**Root cause:** The SF (scale factor) remap kernel in `cutlass_nvfp4_gemm.cu` used `cute::size(layout_sf)` as the iteration bound instead of `cute::cosize(layout_sf)`. The `size` returns the logical size; `cosize` returns the physical size including tile padding. The destination buffer was allocated with `cosize` elements (correct) and zero-initialized, but the kernel only iterated over `size` elements (incorrect), leaving tile-padding positions as zero instead of their actual SF values.
**Why it was invisible in the all-ones test:** When all SF values are identical (uniform data), missing writes don't matter — every position should have the same value, and the ones that got written have the right one. The standalone test from the previous session used a single global scale for all blocks, producing uniform SF, which is why it showed cosine 1.0.
**Why it broke with real data:** Different blocks have different SF values. The tile-padding positions in the CUTLASS interleaved SF layout need specific SF values, but they were left as zero. CUTLASS reads those positions during the GEMM, getting zero scales instead of the correct values, which scrambles the output direction while preserving approximate magnitude.
- Deterministic prompt "The capital of France is" → `-W'MSG173 ~SB…abych` instead of "Paris"
- No NaN/Inf, magnitudes reasonable, but cosine similarity ≈ 0 between NVFP4 GEMM and BF16 reference
## How We Found It
### Step 1: Pipeline trace
Added debug prints at every stage (L1 GEMM, SiLU, L2 GEMM, scatter). All magnitudes reasonable, no NaN. The signal was present but buried.
### Step 2: BF16 reference comparison
Built a reference path that dequantizes FP4→BF16 and runs a standard matmul. Compared to the CUTLASS GEMM output. **Result: cosine ≈ 0** across all 8 TP ranks — the GEMM output was essentially uncorrelated with the correct answer.
The all-ones test passing proved the GEMM math and data layout were correct. Random data failing proved the SF handling was broken for non-uniform values.
### Step 4: Found the bug
The CU file had a comment on lines 114-115 explicitly warning: "Allocation must use cute::cosize() (physical size including tile padding), not cute::size() (logical size)." All allocation sites used `cosize` correctly. But the **iteration bound** in the remap kernel (line 128) used `size`. One line we missed when we previously audited size→cosize.

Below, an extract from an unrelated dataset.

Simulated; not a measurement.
{"formula": "Ce(SH)2Cl", "space_group": "P2_1/m", "property": "electric field gradients and quadrupole couplings", "method": {"name": "r²SCAN", "program": "dft", "known_error": "In our tests on 74 crystals, none a known magnet or with a U, 83 quadrupole couplings lay typically 10% from the measured ones, but small ones can be far off, and in four salts with nearly degenerate d orbitals Fe's Mössbauer splittings were mostly 1.6 to 3 times too large."}, "notes": ["The gradients are for atoms at rest. Vzz is the tensor's principal value of largest size. A coupling is the size of eQVzz/h, for the isotope's tabulated quadrupole moment Q (Stone, IAEA, INDC(NDS)-0833, 2021). A site's number counts its element's sites in the structure's order.", "Spin–orbit coupling is left out, which can move the gradients at and beside Ce. In our tests it moved some heavy elements' by next to nothing, and Bi's in Bi₂Se₃ by over half.", "The gradients are those of the magnetic state, whose order, uneven filling of the orbitals or slight distortion can give a site a gradient or an asymmetry that the structure's symmetry forbids. Where it makes a site's atoms differ, the largest is given. An NQR line leaves out the hyperfine field of that order, which would split it.", "Our tests had no ²H.", "The remaining notes are on the crystal's structure and ground state.", "r²SCAN leaves the 4f electron of trivalent Ce at the Fermi level, which can make an insulator a metal. A partly filled 4f shell has several states in r²SCAN, and a calculation can end in one that is up to 0.1 eV per atom above the lowest.", "r²SCAN can choose the wrong magnetic order, or give one to a crystal that really has none."], "caution": "Some of these results are doubtful; see the notes after them.", "structure": {"cell": {"a": 7.761, "b": 4.376, "c": 7.754, "beta": 118.73}, "sites": [["Ce", "2e", 0.1638, 0.25, 0.3365], ["H", "2e", 0.2655, 0.25, 0.8996], ["H", "2e", 0.6048, 0.25, 0.8646], ["S", "2e", 0.1022, 0.25, 0.918], ["S", "2e", 0.5843, 0.25, 0.6827], ["Cl", "2e", 0.8077, 0.25, 0.3913]], "relaxed_in": "r²SCAN", "starting_structure": "a calculated one, made by putting other elements into a structure from the Materials Project or the Crystallography Open Database and relaxing it with the learned potential PET-OMat"}, "values": {"sites": {"Ce": {"Vzz_1e21_V_per_m2": null}, "H1": {"Vzz_1e21_V_per_m2": 2.25, "asymmetry": 0.02, "isotope": "2H", "quadrupole_coupling_size_MHz": 0.155, "highest_NQR_line_MHz": 0.117}, "H2": {"Vzz_1e21_V_per_m2": 2.26, "asymmetry": 0.02, "isotope": "2H", "quadrupole_coupling_size_MHz": 0.156, "highest_NQR_line_MHz": 0.118}, "S1": {"Vzz_1e21_V_per_m2": 16.6, "asymmetry": 0.09, "isotope": "33S", "quadrupole_coupling_size_MHz": 27.8, "highest_NQR_line_MHz": 13.9}, "S2": {"Vzz_1e21_V_per_m2": 16.2, "asymmetry": 0.12, "isotope": "33S", "quadrupole_coupling_size_MHz": 27.2, "highest_NQR_line_MHz": 13.6}, "Cl": {"Vzz_1e21_V_per_m2": -3.74, "asymmetry": 0.58, "Vzz_axis": "at 70° to its shortest bond (to Ce)", "isotope": "35Cl", "quadrupole_coupling_size_MHz": 7.39, "highest_NQR_line_MHz": 3.9}}}, "ground_state": {"method": "r²SCAN", "program": "dft", "energy_above_hull_meV_per_atom": 0, "magnetic_order": "antiferromagnetic", "kind_of_order_is_decided_in_this_method": false}, "notes_on_the_results": {"notes": ["In 10²¹ V/m², Vzz comes out as −2.61 (asymmetry 1.00) at Ce. That isn't given as a value, since the f shell may be partly filled, and this calculation can't be relied on for which of its orbitals are filled.", "By Löwdin's projections, Cl's p orbital along the axis of Vzz holds 1.88 electrons, and the two across it 1.80 each on average. These counts move charge from anions to cations, so they compare only between sites with like neighbours, and to about 0.03 electron. In our tests an imbalance of under 0.2 electron followed the gradient poorly.", "Where the asymmetry is near 1, Vzz's sign and axis say little.", "The remaining notes are on the crystal's structure and ground state.", "The magnetic order is undecided, since the states that were compared may fill their orbitals differently.", "In its magnetic order, a distortion shifts atoms by up to 0.01 Å, which is averaged out in the structure that is given.", "Beside the open 4f shell of trivalent Ce, the gap in r²SCAN usually opens at the 4f levels, and one of this size was typically a third of HSE06's in our tests."]}, "run_times": {"this_property": ["r²SCAN single point with electric field gradients (24 atoms, 120 k-points, spin-polarised): 19 min on 16 vCPUs (Intel Xeon).", "r²SCAN single point (24 atoms, 120 k-points, spin-polarised): 14 min on 16 vCPUs (Intel Xeon).", "Together these used 8.7 vCPU-hours."]}}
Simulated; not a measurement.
{"formula": "MgGaVO4", "space_group": "P4_122", "property": "lattice thermal conductivity", "of": {"temperature_K": 300}, "method": {"name": "the phonons' Boltzmann equation with three-phonon, four-phonon and isotope scattering but none by spins, and wave-like tunnelling between branches, on forces from r²SCAN+U", "program": "The DFT code, phono3py 4.13 and FourPhonon 1.3, with our own scripts for the force constants", "known_error": "In our test of r²SCAN near 300 K on 44 crystals that are bonded in three dimensions, it lay typically 13% above single crystals' measured values and 50% above polycrystals', and one in ten was off by a factor of 2. None of those was a metal or a magnet, or held hydrogen."}, "notes": ["The conductivity is a mean over directions, for the perfect lattice as it is at 0 K, whether or not that survives to this temperature.", "The force constants were fitted to the forces in 50 randomly displaced supercells, with Born charges found by perturbation theory with PBEsol+U, on the crystal as relaxed in that, with a U of 2.4 eV on V.", "The forces are those of the antiferromagnetic state that was calculated, at 0 K. Heat that the spins carry is left out, and so is their scattering of phonons. That scattering would lower the lattice's part, above all where the spins are disordered. In our test at 300 K, MnF₂, MnO and MnTe, and NiO and Fe₂O₃ with a U, came out at 0.7 to 1.4 times their measured conductivities, but Cr₂O₃ at 3.4 times.", "The strongest bonds set the cubic forces' share, which says little of a loosely held atom.", "The carriers' medians are weighted by the heat that each mode carries, and that of the free path needn't be the product of the other two. These medians follow whichever modes still carry the heat, so more scattering can raise them.", "Branches are counted from the lowest at each wavevector.", "The phonons' mesh has 245 wavevectors, and a listed mode's share of the heat is that of all its equivalent wavevectors together. The modes nearest Γ also stand for the longer waves that the mesh misses, so their shares, and those of the lowest frequencies, depend on the mesh.", "Tunnelling between branches is in the conductivity, and is left out of the shares of the heat and of the medians.", "The crystal is taken as perfectly ordered, and any mixing of its elements on one kind of site, as in a solid solution, would usually lower the conductivity, and greatly if their masses differ widely.", "An element's sites are numbered in the order in which the structure lists them.", "The heat capacity and the diffusivity too are the vibrations' alone.", "Wavevectors q are in the reciprocal axes of the conventional cell.", "The remaining notes are on the crystal's structure and ground state.", "In our tests on oxides, the gap in r²SCAN with a U missed measured ones by 0.5 eV on average, and was about as often too wide as too narrow.", "r²SCAN+U can choose the wrong magnetic order, or give one to a crystal that really has none."], "structure": {"cell": {"a": 5.863, "c": 8.391}, "sites": [["Mg", "4a", 0, 0.2485, 0], ["Ga", "4c", 0.2486, 0.2486, 0.375], ["V", "4b", 0.5, 0.2501, 0], ["O", "8d", 0.0127, 0.2567, 0.7522], ["O", "8d", 0.2555, 0.4904, 0.9956]], "relaxed_in": "r²SCAN+U (U = 1 eV on V)", "starting_structure": "a calculated one from the Open Quantum Materials Database"}, "values": {"conductivity_W_per_m_K": 31, "conductivity_by_axis_W_per_m_K": {"a": 32, "b": 32, "c": 31}, "isotopically_pure_conductivity_W_per_m_K": 32, "conductivity_in_100_nm_grains_W_per_m_K": 13, "conductivity_by_axis_within_one_100_nm_grain_W_per_m_K": {"a": 13, "b": 13, "c": 12}, "frequency_below_which_heat_is_carried_in_100_nm_grains_cm-1": {"50%": 118, "90%": 257}, "percent_of_heat_by_the_lowest_three_branches_in_100_nm_grains": 60, "lattice_thermal_diffusivity_mm2_per_s": 11, "isochoric_heat_capacity_MJ_per_m3_K": 2.93, "heat_carriers": {"median_free_path_nm": 160, "median_speed_km_per_s": 4.3, "median_lifetime_ps": 34, "percent_of_heat_capacity_that_carries_half_the_heat": 0.57}, "frequency_below_which_heat_is_carried_cm-1": {"50%": 84, "90%": 161}, "percent_of_heat_by_frequency_cm-1": {"0 to 50": 20, "50 to 75": 23, "75 to 100": 19, "100 to 125": 16, "125 to 150": 11, "150 to 175": 3, "175 to 200": 1, "200 to 225": 1, "225 to 250": 2, "over 250": 4}, "percent_of_heat_by_branch": {"1": 22, "2": 36, "3": 22, "4": 5, "5": 4, "6": 1, "7 to 84": 10}, "modes_that_carry_the_most_heat": [{"branch": 2, "at": "q = (1/7, 0, 0)", "equivalent_wavevectors": 4, "frequency_cm-1": 38, "speed_km_per_s": 4.6, "lifetime_ps": 260, "percent_of_heat": 7.7}, {"branch": 3, "at": "q = (1/7, 0, 0)", "equivalent_wavevectors": 4, "frequency_cm-1": 69, "speed_km_per_s": 8.2, "lifetime_ps": 66, "percent_of_heat": 6.3}, {"branch": 3, "at": "q = (1/7, 0, 1/5)", "equivalent_wavevectors": 8, "frequency_cm-1": 93, "speed_km_per_s": 7.9, "lifetime_ps": 36, "percent_of_heat": 5.3}, {"branch": 2, "at": "q = (1/7, 1/7, 1/5)", "equivalent_wavevectors": 8, "frequency_cm-1": 67, "speed_km_per_s": 4.7, "lifetime_ps": 78, "percent_of_heat": 3.6}, {"branch": 1, "at": "q = (0, 0, 1/5)", "equivalent_wavevectors": 2, "frequency_cm-1": 36, "speed_km_per_s": 4.5, "lifetime_ps": 270, "percent_of_heat": 3.6}, {"branch": 2, "at": "q = (0, 0, 1/5)", "equivalent_wavevectors": 2, "frequency_cm-1": 36, "speed_km_per_s": 4.5, "lifetime_ps": 260, "percent_of_heat": 3.6}, {"branch": 1, "at": "q = (1/7, 1/7, 0)", "equivalent_wavevectors": 4, "frequency_cm-1": 53, "speed_km_per_s": 4.5, "lifetime_ps": 130, "percent_of_heat": 3.1}, {"branch": 2, "at": "q = (1/7, 1/7, 0)", "equivalent_wavevectors": 4, "frequency_cm-1": 57, "speed_km_per_s": 4.7, "lifetime_ps": 120, "percent_of_heat": 3.1}], "heat_capacity_weighted_anharmonic_linewidth_percent_of_frequency": 0.74, "cubic_forces_at_classical_thermal_displacements_percent_of_harmonic": 16, "four_phonon_percent_of_heat_carrying_phonons_scattering": 2, "tunnelling_percent_of_conductivity": 2}, "ground_state": {"method": "r²SCAN+U", "program": "dft", "energy_above_hull_meV_per_atom": 0, "magnetic_order": "antiferromagnetic"}, "notes_on_the_results": {"notes": ["The conductivity would be 2% higher without four-phonon scattering, and unchanged in the relaxation-time approximation.", "Our own correction for the longest sound waves, which phono3py's mesh samples poorly, gives 18% of the conductivity.", "The grains' walls are taken to scatter every phonon. The conductivity in grains includes 0.56 W/(m K) of tunnelling, which was calculated again with the walls' scattering added to the modes' widths. The values by axis within one grain include tunnelling.", "By the fitted force constants, the lowest optical mode at Γ is 141 cm⁻¹, moving the atoms mostly perpendicular to c, with 54% of its kinetic energy on Ga, 21% on V and 18% on O; and the lowest mode of the waves that double the cell, at Z, is 87 cm⁻¹, moving the atoms mostly perpendicular to c, with 35% of its kinetic energy on Ga, 29% on O (15% on O2 and 14% on O1), 25% on V and 12% on Mg. A mode can be low because its atoms are heavy, so these shares needn't show which atom is held most loosely.", "A separate calculation of its harmonic spectrum, by frozen waves, found no imaginary mode at its own wavevectors."]}, "run_times": {"this_property": ["Drawing of randomly displaced supercells: 2 s on 4 vCPUs (AMD EPYC).", "r²SCAN+U single point, 54 runs (spin-polarised): from 51 s (112 atoms, 4 k-points) to 12 min (140 atoms, 12 k-points) on 16 vCPUs (AMD EPYC), summing to 2.7 h.", "PBEsol+U single point, 3 runs (28 atoms, spin-polarised): from 22 s (36 k-points) to 93 s (150 k-points) on 4 vCPUs (Intel Xeon 6975P-C), summing to 2.4 min.", "PBEsol+U search for the lowest filling of the orbitals (28 atoms, 8 k-points, spin-polarised, light settings): 96 s on 4 vCPUs (Intel Xeon 6975P-C).", "PBEsol+U relaxation (28 atoms, 36 k-points, spin-polarised, 5 steps): 98 s on 4 vCPUs (Intel Xeon Platinum 8259CL).", "PBEsol+U single point with band energies (28 atoms, 150 k-points, bands at 106 k-points, spin-polarised): 5 s on one H100 GPU.", "PBEsol+U single point with band energies (28 atoms, 150 k-points, bands at 45 k-points, spin-polarised): 3.8 min on 4 vCPUs (Intel Xeon Platinum 8259CL).", "PBEsol+U DFPT permittivity and Born charges with their ground state (28 atoms, 64 k-points, 64-point k-mesh for the field's response in a reduced basis, spin-polarised): 7.6 min on 16 vCPUs (AMD EPYC).", "phono3py and FourPhonon, phonon Boltzmann transport with three-phonon scattering and randomly sampled four-phonon processes, after a fit of force constants to given forces (28 atoms, 245 three-phonon q-points): 4.9 min on 16 vCPUs (AMD EPYC).", "Together these used 48 vCPU-hours and 5 s of an H100."]}}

Previously identified (May 13). The original DeepGEMM kernel crashed. Replaced with CUTLASS-based implementation. Standalone test showed cosine=1.0 but only with uniform SF data.
Investigated but ruled out. Both `stage_activation` and checkpoint weights use the same packing (even→low nibble, odd→high nibble). The all-ones test proved packing is correct.
**Status: Deferred.** The checkpoint has `o_a_proj.weight` as BF16 (16384 × 4096). The weight loader quantizes it to NVFP4 at load time. This is a potential source of quality loss but is NOT the cause of the garbage output (the GEMM bug was). May revisit for quality optimization after the kernel fix is confirmed.
**Status: CONFIRMED.** Cosine similarity ≈ 0 between NVFP4 GEMM and BF16 dequantized reference across all 8 TP ranks. This proved the problem was in the CUTLASS GEMM itself, not upstream.
### 8. ✅ CUTLASS SF remap `size` vs `cosize` bug — ROOT CAUSE
**Status: FIXED (commit `c384198`).** The SF remap kernel iterated over `cute::size()` (logical) instead of `cute::cosize()` (physical with tile padding). Tile-padding positions in the CUTLASS interleaved SF layout were never written and stayed zero. With uniform SF (all-ones test) the bug was invisible. With non-uniform SF (real data) it produced cosine ≈ 0.
**Bug:** In `cutlass_nvfp4_gemm.cu` line 128, the SF remap kernel used `cute::size(layout_sf)` as the iteration bound instead of `cute::cosize(layout_sf)`. The `size` returns the logical element count; `cosize` returns the physical size including tile padding. The destination buffer was correctly allocated with `cosize` elements and zero-initialized, but the kernel only wrote to `size` positions, leaving tile-padding positions as zero.
**Why it was missed in the previous audit:** We changed all *allocation* sites from `size` to `cosize` (lines 179, 180, 232, 246, 287). The comment on lines 114-115 explicitly warned about this. But the *iteration bound* in the remap kernel itself (line 128) was overlooked — it was a different context (kernel launch parameter, not buffer allocation).
**Why the standalone test passed:** The previous standalone test used a single global scale for all blocks, producing uniform SF values. When all SF values are identical, missing writes don't matter — every position gets the same value regardless of which positions are written. The all-ones test in this session (M=1, N=32, K=32, cosine=1.0) confirmed this.